Nor—and in the long run this may turn out to be an even more important point—is the individual investor’s cash the only cash around. Far from it. For as JPMorgan Global Wealth Management’s chief investment officer Michael Cembalest recently noted, “Cash and liquid securities on corporate balance sheets are at the highest levels since 1951.”

He went on to say that another measure of corporate cash flow net of capital spending and inventories has only been higher on a few occasions in the last half century. The recent spate of merger and acquisition activity—Abbott/Solvay, Unilever/Sara Lee, Dell/Perot Systems—may be the opening round in a major strategic deployment of this corporate cash hoard. For it is too easily overlooked that, even as the financial sector went into the recent crisis hideously overleveraged, the rest of corporate America (ex-autos) was keeping its powder bone dry.

And, as economic activity cratered, companies moved aggressively to protect those assets, through production shutdowns, inventory runoffs, and (most notably) layoffs. Mr. Cembalest at JPMorgan estimates that for every dollar of reduced revenue in the recent cataclysm, S&P 500 companies cut expenses by 88 cents. That’s precisely where the huge spike in unemployment came from.

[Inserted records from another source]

DFT results

Ir<sub>Co</sub> in CoSn<sub>2</sub> (I4/mcm, tetragonal) (1 in every 8 substituted) was studied in OFR2, where its electronic DOS in a window of about ±0.4 eV centered on the Fermi energy equals 0.515 states/eV per atom.

NiSnSb (R-3m) was studied in MACE-MPA-0 (machine-learned potential), where its elastic stiffness coefficient c<sub>44</sub> equals 34.81 GPa and its isotropic Poisson ratio (VRH) equals 0.408.

Within HSE06, Ti<sub>4</sub>InGeN<sub>2</sub> (11-20) (P-6m2, hexagonal) (7.6-Å-thick slab) is found to have an electronic DOS in a window of about ±0.2 eV centered on the Fermi energy of 0.373 states/eV per atom.

Cd<sub>Au</sub> in TiAu<sub>4</sub>Zn<sub>3</sub> (P4/mmm, tetragonal) (1 in every 16 substituted) was studied in r²SCAN, where its electronic DOS in a window of about ±0.4 eV centered on the Fermi energy equals 0.485 states/eV per atom.

Cd substituting for Ga (site 2 of 2) in In3Ga2AsSb4 (C2) (1 in 6) was studied in LDA (remark: doubtful: it includes the strain energy of another functional's geometry), where its substitution energy equals 0.5 eV.

Within r²SCAN, Hg<sub>Zn</sub> in CaCu<sub>8</sub>Zn<sub>4</sub> (C2/m, monoclinic) (1 in every 8 substituted) is found to have a unit-cell edge length a of 9.890 Å, a lattice constant b of 8.552 Å, a c of 4.986 Å, an average distance from the impurity site to the 10 nearest atoms of 2.669 Å and a per-atom volume change ΔV/V<sub>0</sub> of 2.882 %.

ZrSe<sub>3</sub> (P2<sub>1</sub>/m, monoclinic) was studied in r2SCAN-L, where its electronic DOS in a window of about ±0.4 eV centered on the Fermi energy equals 0.075 states/eV per atom.

Ge<sub>2</sub>Si<sub>5</sub>C (I-4, tetragonal) was studied in r²SCAN, where its formation energy equals 0.1 eV/atom.

Within PBEsol+DMFT, Fe3Co2Si3 (Cmmm) is found to have a theoretical bandgap of 0.0 eV.

V<sub>Se</sub><sup>0</sup> (site 3 of 3) in MgPb<sub>4</sub>Se<sub>5</sub> (C2/m, monoclinic) (simulation box of 30 atoms) was studied in HSE06, where its mean outward NN displacement Δr around the defect equals 0.008 Å and its largest displacement of a host atom equals 0.290 Å.

HfSn<sub>2</sub>PtS<sub>8</sub> (P3m1, trigonal) was studied in LDA, where its theoretical largest eigenvalue gap in the neighborhood of the Fermi level equals 0.520 eV and its theoretical occupied-unoccupied gap equals 0.520 eV.

Within r²SCAN, Sc<sub>Cd</sub> in CdP<sub>2</sub> (Pna2<sub>1</sub>, orthorhombic) (1 in every 16 substituted) is found to have a total spin magnetic moment of the cell of 1 μB and a maximum local spin moment of 0.392 μB.

The (10-10) surface of ScZn2 (P63/mmc) (4.5 Å film) was studied in HSE06, where its work function equals 3.6 eV.

Within rev-vdW-DF2, Ag<sub>5</sub>Cu (P-3m1, trigonal) is found to have an electronic DOS in a window of about ±0.4 eV centered on the Fermi energy of 0.255 states/eV per atom.

Ga<sub>3</sub>Al<sub>2</sub>P<sub>4</sub>Sb (100) (Imm2, orthorhombic) (7.9-Å-thick slab) was studied in PBEsol, where its E<sub>vac</sub> − E<sub>CBM</sub> equals 4.3 eV.

Within TPSS, Ba<sub>2</sub>HgAsP (Cmc2<sub>1</sub>, orthorhombic) (remark: doubtful: it includes the strain energy of another functional's geometry) is found to have a formation energy of -0.9 eV/atom.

Q: What does r²SCAN+rVV10 give for the reaction butanal → C4H8O* (in which its C bonds to the surface's O) on monoclinic ZrO₂(-111), hydroxylated (4.5 bridging OH per nm²) (lateral cell area: 1.33 nm²)?
A: The length of the new C-O bond in the product is 1.49 Å.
Compound; Symmetry; System; experiment; Functional; Remark; Calculated energy gap [eV]
Cd24Zn7CrO32; Cm, no. 8; -; -; HSE; -; 0.00
Sm2MgS4; Fd-3m; -; -; HSE; 4f levels left out; 2.48
Na3HoI6; C2, no. 5; -; -; HSE; 4f levels left out; 4.34
Cu2BeGeS4; Pmn2_1, no. 31; nonmagnetic calculation; -; r2SCANh; -; 1.70
RaErAuSe3; Cmcm, no. 63; -; -; HSE; 4f levels left out; 1.97
Y5Sb3; P6_3/mcm, no. 193; nonmagnetic calculation; -; r2SCAN+rVV10; -; 0.00
strontium pyrotantalate (Sr2Ta2O7); Cmc2_1, no. 36; -; Sr2Ta2O7 (Cmcm): band gap = 4.5 eV; HSE; -; 4.49
ZrCu6Si2; P4/mmm, no. 123; -; -; HSE; -; 0.00
SrZn2As2; Pnma; -; -; r²SCAN; -; 0.84
KHf2N3; Cmcm, no. 63; -; -; HSE; -; 1.74
Rb2Se2; P-62m, no. 189; -; -; r²SCAN; -; 1.25
Li7Ni5V6O24; P-1, no. 2; -; -; r2SCAN+U; -; 0.00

{"compound": "In14GaBi", "space_group": "P4/mmm", "method": "DFT-r2SCAN", "permittivity at 633 nm (ε1)": -39, "permittivity at 633 nm (ε2)": 20}
{"compound": "UPo3", "space_group": "P21/m", "method": "r²SCAN+rVV10", "net magnetic moment [μB per atom]": 0.00}
{"compound": "boron monoselenide (BSe)", "space_group": "Fmm2", "method": "r²SCAN+rVV10", "hole density of states mass [m_e]": 1.1, "effective density of valence states at 300 K [per cm³]": 3.1e+19, "distance to the next valence band [eV]": 0.51}
{"compound": "ordered Ba0.5Sr0.5Mg5", "space_group": "Pmmm", "method": "DFT-r2SCAN", "colour CIELAB (L*)": 89, "colour CIELAB (a*)": 1, "colour CIELAB (b*)": 1, "colour CIELAB (C*)": 1}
DFT results

transition-state theory on ωB97M-V//r2SCAN+rVV10 gives (diisopropylamino)silane adsorbed on SiOCH model surface of methylated a-SiO2 (2.8 Si-CH3/nm², 1.4 OH/nm²) (slab cell with a surface area of 1.45 nm²) (remark: not checked against measurements; one patch of a glass that a learned potential made; the slab may have a lower form) a k_B T² d ln k_des/dT for molecular desorption at 250 °C of 0.70 eV, a decadic logarithm of the molecular desorption rate constant in s⁻¹ at 150 °C of 10.4, a decadic logarithm of the molecular desorption rate constant in s⁻¹ at 250 °C of 12.0 and a decadic logarithm of the molecular desorption rate constant in s⁻¹ at 350 °C of 13.1.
cobalt silicide CoSi<sub>2</sub> (space group I4/mmm, tetragonal), tin on the silicon site, under -1.2% of biaxial strain in the (001) plane, 1 in 16
functional: PET-MAD-S 1.6 (machine-learned potential)
substitution energy: 1.82 eV

ordered CdSe<sub>0.75</sub>S<sub>0.25</sub> (space group P-43m, cubic), indium on the cadmium site, 1 in 16
functional: PW91
remark: doubtful: it includes the strain energy of another functional's geometry
substitution energy: 0.63 eV

Si<sub>2</sub>CGe (space group R3m, rhombohedral), boron on the carbon site (site 2 of 2), 1 in 8
functional: PET-MAD-S 1.6 (machine-learned potential)
substitution energy: -0.53 eV

rubidium zinc arsenide RbZn<sub>4</sub>As<sub>3</sub> (space group P4/mmm, tetragonal), strontium on the rubidium site, 1 in 4
functional: PBEsol+D3
remark: doubtful: it includes the strain energy of another functional's geometry
substitution energy: -0.44 eV

ordered In<sub>0.375</sub>Al<sub>0.625</sub>Sb (space group Pm, monoclinic), tellurium on the antimony site (site 4 of 8), 1 in 16
functional: PBE
remark: doubtful: it includes the strain energy of another functional's geometry
substitution energy: 0.27 eV

Sr4As2O (space group I4/mmm), Ca substituting for Sr (10-fold site), 1 in 20
functional: MACE-MPA-0 (machine-learned potential)
substitution energy: 0.21 eV

SnCd<sub>2</sub>Se<sub>2</sub>Te (space group P3m1, trigonal), sulfur on the selenium site (next to 3 Cd and 3 Sn), 1 in 8
functional: PET-OMat-S (machine-learned potential)
substitution energy: 0.06 eV

LiSbTe<sub>2</sub> (space group P-42<sub>1</sub>m, tetragonal), bromine on the tellurium site, 1 in 16
functional: SCAN
remark: doubtful: it includes the strain energy of another functional's geometry
substitution energy: -0.91 eV

InGaSSe (space group R3m, rhombohedral), chlorine on the sulfur site (next to 3 In), 1 in 8
functional: rev-vdW-DF2
substitution energy: 0.55 eV

zirconium tantalum carbide ZrTaC<sub>2</sub> (space group R-3m, rhombohedral), phosphorus on the carbon site, 1 in 14
functional: PET-OMAD-S (machine-learned potential)
substitution energy: 0.96 eV

stishovite (SiO<sub>2</sub>) (space group P4<sub>2</sub>/mnm, tetragonal), nitrogen on the oxygen site, 1 in 16
functional: PBE+D3(BJ)
remark: doubtful: it includes the strain energy of another functional's geometry
substitution energy: 4.07 eV

ordered AlP<sub>0.8</sub>As<sub>0.2</sub> (space group R3m, rhombohedral), sulfur on the phosphorus site (site 1 of 4), 1 in 12
functional: revPBE
remark: doubtful: it includes the strain energy of another functional's geometry
substitution energy: 0.67 eV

But it’s also why just about every earnings report you’ve heard so far in the third quarter has been ritually prefaced with the phrase “better than expected.” It’s operating leverage, and we may see a lot more of it as production recovers. So much so that the emerging consensus earnings estimate for the S&P of $75 in 2010 looks a bit less far-fetched with each passing day—and each earnings report.

And still, no one seems to want to believe it. This is perfectly understandable if one panicked out of the market on the way down, and is still out. With the S&P 500 at 1100, everybody who fled the market since the first week in October of last year—when the $700 billion bailout bill finally passed, and global markets crashed to new lows in celebration—is under water. Can’t blame them for wanting to believe that this recovery is unsustainable: it’s about the only hope they’ve got left.

But of late one has begun to hear of people who stayed the course, suffered through the worst decline in our lifetimes, participated in the greatest rally—and now want to fly into cash and gold. Dow 10,000 has become for these people, in some mysterious way, the financial equivalent of the sound barrier. And one is hearing those stories a lot.

It is axiomatic, in Wall Street lore, that a bull market climbs a wall of worry. But this bull market is something special. It’s climbing a wall of sheer, systematic, single-minded and impenetrable disbelief.

Which, for some of us, becomes just one more powerful reason to believe.